Leibniz defined perfection as "a simple, positive quality in the highest degree". A few lines down the paragraph of the OP quote Malcolm explains a key part of his objection by referencing Wittgenstein:
"I believe that Wittgenstein has shown in the Investigations that nothing is intrinsically simple, but that whatever has the status of a simple, an indefinable, in one system of concepts, may have the status of a complex thing, a definable thing, in another system of concepts."
On this view Malcolm wrote at length in his book on Wittgenstein, and Hauptli’s supplement to Philosophical Investigations quotes him as saying:
"Paragraphs 47 through 49 present a tour de force in philosophical criticism. What is attacked is the assumption of the Tractatus (and of much previous metaphysics) that the distinction between simple and complex has an absolute sense. In a variety of telling examples Wittgenstein shows very clearly that whether any particular thing is called a ‘simple’ thing or a ‘complex’ thing depends on accepted conventions, on decisions made for practical purposes, or on what comparisons are at issue".

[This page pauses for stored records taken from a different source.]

We ran r2SCAN+U on VSbO5 [Cc] and found that its net magnetization is 0.00 Bohr magnetons per atom. We ran r2SCAN meta-GGA on Cs3Ta2As4O12Cl [R-3m] and found that its net magnetization is 0.00 Bohr magnetons per atom. We ran r2SCAN meta-GGA on LaCeTiO5 [P21/m] (remark: the magnetic order is undecided) and found that its net magnetization is 0.12 Bohr magnetons per atom. We ran r2SCAN meta-GGA on SrLa3Al2Ir2O12 [R-3] and found that its net magnetization is 0.05 Bohr magnetons per atom. We ran r2SCAN meta-GGA on L21 Co2CrAl and found that its net magnetization is 0.75 Bohr magnetons per atom. When it is measured, the saturation moment per atom is 0.325 μB (approximate value, sample possibly site-disordered). We ran r2SCAN meta-GGA on Tb2MgNi9Zn3B3 [R-3m] (remark: 4f moments left out) and found that its net magnetization is 0.00 Bohr magnetons per atom. When Li8InO6 [R-3] is calculated with r2SCAN meta-GGA, the net magnetization is 0.07 Bohr magnetons per atom. We ran r2SCAN meta-GGA on Ca2MgPd13Si2 [P4mm] and found that its net magnetization is 0.00 Bohr magnetons per atom. We ran r2SCAN+U on NaNi2O4 [P21/m] (remark: the magnetic order is undecided) and found that its net magnetization is 0.14 Bohr magnetons per atom. We ran r2SCAN meta-GGA on HfZrGeO6 [P321] and found that its net magnetization is 0.00 Bohr magnetons per atom. When GdAg8CuHg14Ga8S32 [P1] is calculated with r2SCAN meta-GGA (remark: the magnetic order is undecided), the net magnetization is 0.11 Bohr magnetons per atom. We ran r2SCAN+D4 on 2H-MoS2 [P63/mmc] and found that its net magnetization is 0.00 Bohr magnetons per atom. We ran r2SCAN+rVV10 on NiNb3F18 [R32] (remark: the magnetic order is undecided) and found that its net magnetization is 0.14 Bohr magnetons per atom. When Hg2Br3F [C2/m] is calculated with r2SCAN+rVV10, the net magnetization is 0.00 Bohr magnetons per atom. We ran r2SCAN+rVV10 on Sr3Hg9TeS11 [P1] and found that its net magnetization is 0.00 Bohr magnetons per atom. When SnGeAsTe [P4/mmm] is calculated with r2SCAN+rVV10, the net magnetization is 0.00 Bohr magnetons per atom.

{"compound": "MgY2In", "space_group": "Immm", "method": "HSE06", "calculated energy gap [eV]": 0.0}
{"compound": "ordered Mg0.5Zn0.5O", "space_group": "R-3m, No. 166", "system": "+0.8% [0001] uniaxial strain", "expt.": "Mg0.5Zn0.5O (alloy): band gap = 4.5 eV (film, metastable solid solution)", "method": "LAK", "calculated energy gap [eV]": 3.2}
{"compound": "magnesium titanium oxide Mg6TiO8", "space_group": "Fm-3m, No. 225", "method": "HSE06", "calculated energy gap [eV]": 5.5}
{"compound": "chalcopyrite MgSiP2", "space_group": "I-42d", "system": "+2% uniaxial strain along [100]", "expt.": "unstrained MgSiP2 (chalcopyrite, I-42d): band gap = 2.34 eV (UV-vis-NIR transmittance)", "method": "GLLB-SC", "calculated energy gap [eV]": 2.4}
{"compound": "Ca3Cd2Cu2As4", "space_group": "P-3m1", "method": "SCAN", "calculated energy gap [eV]": 0.5}
{"compound": "intermetallic Pt5Al3", "space_group": "Cmmm, No. 65", "method": "rMS-RPBEl", "calculated energy gap [eV]": 0.0}
{"compound": "Mg1 Se1 Te1 Zn1", "space_group": "I212121, No. 24", "system": "at 8 gigapascals", "method": "LDA", "calculated energy gap [eV]": 1.6}
{"compound": "laurite (RuS2)", "system": "at 9 gigapascals", "expt.": "RuS2 (Pa-3) at ambient pressure: band gap = 1.3 eV (indirect)", "method": "PBE0", "calculated energy gap [eV]": 2.5}
{"compound": "Hg1 Se1 Te1 Zn1", "space_group": "P3m1, No. 156", "system": "+3% equibiaxial strain in (001), other strain components zero", "method": "B1WC", "calculated energy gap [eV]": 0.4}
{"compound": "zinc-blende BeSe", "space_group": "F-43m", "expt.": "band gap = 4.0 eV", "method": "DD-r²SCANH", "calculated energy gap [eV]": 4.0}
{"compound": "F4 Si1", "space_group": "I-43m, No. 217", "system": "at 6 gigapascals", "method": "DD-r²SCANH", "calculated energy gap [eV]": 15.1}
{"compound": "CuC2NH2I", "space_group": "P-1", "method": "HSE06+D3", "calculated energy gap [eV]": 1.9}
{"compound": "CdHg3ZnS5", "space_group": "R3m", "method": "HSE12s+SOC", "calculated energy gap [eV]": 1.0}
{"compound": "ordered Mg0.5Hg0.5O", "space_group": "R-3m, No. 166", "system": "+2% [1-100] uniaxial strain", "method": "DD-RSH-CAM", "calculated energy gap [eV]": 4.2}
{"compound": "Ca2SrO3", "space_group": "P-3m1", "method": "PBEsol", "calculated energy gap [eV]": 3.3}
{"compound": "strontium lead hafnium oxide SrPbHf2O6", "space_group": "Imm2, No. 44", "method": "DD-r²SCANH", "calculated energy gap [eV]": 5.2}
First-principles data

| Crystal | Space group | System | Functional | Remark | DFT-r2SCAN energy of side-by-side CH4 dissociation products [eV] |
|---|---|---|---|---|---|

There is some discussion of the simplicity objection in Adams's book on Leibniz, and Scott in Scotus, Malcolm, and Anselm notes the following:
"No doubt, Malcolm is taking demonstration in the sense of strict logical or mathematical proof leading to certitude. All one can get, so Scotus claims, is a 'persuasive' or probable proof. In connection with this, if Malcolm is dissatisfied with Leibniz' definition of perfection, he might weigh Scotus' remark that the main aspect of viewing the nature of God is infinity, not the summum bonum of Anselm".
On Leibniz's perfection probably the most comprehensive source is Howe's thesis Existence as a Perfection: A Reconsideration of the Ontological Argument, which is referenced and discussed in Smith's Doctrine of Existence as Perfection. More broadly, Leibniz's "modal" ontological argument and Malcolm's reconstruction of it are discussed in Lomasky's Leibniz and the Modal Argument for God's Existence. Look discusses the concept in Perfection, Power and the Passions in Spinoza and Leibniz, but not in relation to Malcolm's objections, he mentions that Schneewind in The Invention of Autonomy, gives a complementary discussion though.